The patent relates to an adding machine in which a registering wheel or disk containing a row of numbers and enclosed in a suitable casing is rotated by a series of key levers, each key lever being provided with a number. Upon depressing one of the said key levers, the registering wheel is rotated so as to expose, through an opening in the casing, a number corresponding with the number on the key lever, and upon depressing two or more of the key levers, successively, the number representing the numbers on all of the key levers depressed added together will be indicated on the registering wheel through the opening in the casing.
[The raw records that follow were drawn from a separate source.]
monoclinic GeSi₂O₆ (space group No. 5)
functional: r2SCANh
computed bandgap: 6.43 eV

monoclinic NaAgGa₂S₄ (space group No. 12), under 1 GPa pressure
functional: PBEsol
volume per atom: 17.6 Å3/atom

tetragonal ordered In₀.₅Ga₀.₅YN₂ (space group No. 111)
functional: GW (G0W0 from PBE)
computed smallest direct gap: 1.104 eV

TiVP₂S₆, isolated sheet
functional: LDA
total magnetic moment per atom: 0.10 μB/atom

monoclinic Zr₂Ti₂CoPt (space group No. 12)
functional: EAM (force field)
isotropic shear modulus μ (Hill approximation): 47.16 GPa
E_Hill: 127.2 GPa

trigonal VTa₂NbN₄ (space group No. 156), under 3 GPa pressure
functional: r2SCAN
density of states within about 0.2 eV of the Fermi energy: 0.309 states/eV per atom

InTe-II
functional: r2SCAN+D3(BJ)
volume per atom: 29.4 Å3/atom
measured: volume 29.22 Å³/atom (diffraction)

orthorhombic CSi₉ (space group No. 44)
functional: PET-OMat-S (machine-learned potential)
elastic Debye temperature θD: 655.8 K

Sb₂Se₂Te, isolated sheet, in-plane uniaxial ε = +0.75%, ⊥ shortest lattice translation
functional: r2SCAN
elastic strain energy: 0.304 meV/atom
2D uniaxial stress σ (positive in tension): 0.459 N/m

rhombohedral K₂CdSe₂O₆ (space group No. 166), -1% isotropic strain within the (0001) plane
functional: PBE
elastic strain energy: 1.452 meV/atom
mean in-plane stress (negative in compression): -1.189 GPa

tetragonal perovskite BaTiO₃, +1% biaxial (001) strain at constant perpendicular cell length
functional: GW (G0W0 from LDA)
computed bandgap: 3.33 eV
measured: unstrained BaTiO3 (tetragonal, P4mm): band gap 3.2 eV (approximate)

monoclinic ordered CsGeBr₁.₅I₁.₅ (space group No. 8), -3.6% isotropic strain within the (001) plane
functional: PET-OMat-S (machine-learned potential)
volume per atom: 40.8 Å3/atom

monoclinic NbWS₄ (space group No. 8), ε_[010] = -1.5%, uniaxial
functional: optB88-vdW
computed bandgap: 0.00 eV

zincblende ZnS, under 1.5 GPa pressure
functional: PBE
computed smallest direct gap: 2.090 eV
measured: ZnS (β, F-43m) at ambient pressure: band gap 3.54 eV (300 K)

Ba2ScTaO6 (space group Amm2), +0.5% uniaxial strain along [010]
functional: PBE
longest O–X distance (X = first-shell neighbor): 2.218 angstrom
average transverse strain: -0.098 %

calcite-type InBO₃ (space group No. 167)
functional: PBEsol
remark: doubtful: it includes the strain energy of another functional's geometry
ΔHf: -2.13 eV per atom

rhombohedral TiNbCSi (space group No. 160)
functional: LAK
remark: doubtful: it includes the strain energy of another functional's geometry
ΔHf: -0.55 eV per atom

monoclinic Co₂PtNi (space group No. 12), +3.6% isotropic strain within the (001) plane
functional: PBEsol
total magnetic moment per atom: 1.12 μB/atom

phenacite-type Ge₃N₄, -1.2% isotropic strain within the (0001) plane
functional: PBE
computed smallest direct gap: 2.408 eV

Ga2Al2NP3 (space group Pm)
functional: GFN1-xTB (tight binding)
compression modulus: 74 GPa

trigonal ordered MoS₁.₂₅Se₀.₂₅Te₀.₅ (space group No. 156), under 4 GPa pressure
functional: PBE+D3(BJ)
cell length a: 3.207 angstrom
c-axis length: 24.14 angstrom
ρ: 6.784 g/cc
mean NN distance: 2.453 angstrom
shortest Se nearest-neighbour distance: 2.513 angstrom
longest Se–X distance (X = first-shell neighbor): 2.513 angstrom

monoclinic ordered BiSbSe₁.₅S₀.₅Te (space group No. 6), [100], [010] shear strain component = +0.75%
functional: PET-OMAD-S+D3(BJ) (machine-learned potential)
elastic strain energy: 0.113 meV/atom
shearing stress: 0.190 GPa

rhombohedral InGaZnO₄ (space group No. 160), +2% biaxial (0001) strain at constant perpendicular cell length
functional: PBE
remark: doubtful
directionally averaged hole effective mass (harmonic mean): 0.921 m_e

trigonal Mg₂CdZn₃O₆ (space group No. 156), -1% isotropic strain within the (112̄0) plane
functional: MACE-MPA-0 (machine-learned potential)
volume per atom: 10.4 Å3/atom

One of the most famous patents of Gubelmann was US1429201 from 1922 (Interestingly, the inventor needed more than 22 years to get this patent). It was for an adding and recording machine with a plurality of sets of totalizer wheels and an associated printing mechanism capable of printing items introduced into the sets of totalizer wheels, and also of printing totals under the control of either of the sets of totalizer wheels. It was further characterized by a mechanism whereby items introduced are printed, a subtotal may be printed, and the subtotalizer cleared, without disturbing the amount standing on a grand totalizer.
Biography of William Gubelmann
William Samuel Gubelmann (in his youth known as “Willie”) was born as Gulielmus Samuel Gubelmann in St. Louis, Missouri, on 7 July 1865. He was the son of Rev. Jacob Samuel Gubelmann (1836-1919) (see the nearby portrait), born in Switzerland, and Sophia E. Holste–Gubelmann (1843-1924), born in Germany.
Jacob “John” Gubelmann was born in Bern, and came to America at age of 12 in 1848 together with his father–Rev. Henry Gubelmann (1811-1883). Next year Jacob was converted and baptized in New York, then in 1852 entered Theological Seminary in Rochester, and finally graduated as a doctor of divinity at Rochester University in 1859. Later he served at churches as pastor for 25 consecutive years, in Louisville, KY (1860-1862), St Louis, MO (1862-1868) (where in 1863 he married Sophia Holste, and their first child William was born in 1865), and Philadelphia, PA (1868-1885). In 1885, he was called to Rochester Seminary as a teacher, this place he held for 30 years. Besides William, the family had also Bertha (b. 1867), Albert (b. 1876), and Ella Christine (1880–1950).
William Gubelmann spent his childhood in Philadelphia, PA, where he started his career as an inventor only 19 years old in 1884, when he began working on a model of the typewriter. His first patent (for a cuff retainer, US patent No. 362000) Gubelmann obtained in 1887. His patents have been challenged and claimed thousands of times, but he was one of those rarities, who got rich from patents, as his fortune was derived for some 50 years of royalties on his patents.
William Gubelmann had a passion for yachting and one of his prized possessions was a square-rig, 3 mast, 168-foot yacht called the USS Seven Seas.
William Gubelmann married Juliette E. Metz (1867-1956) in 1891, and they had three daughters: Dorothy Irene (1892–1984), Mildred (1899–1976), and Gladys (1900–1982), and a son: Walter Stanley (1908-1988), who inherited from his father the management of the family held Realty and Industrial Corporation, which was reaping his family millions of dollars.
William Samuel Gubelmann died in New York on 26 September 1959.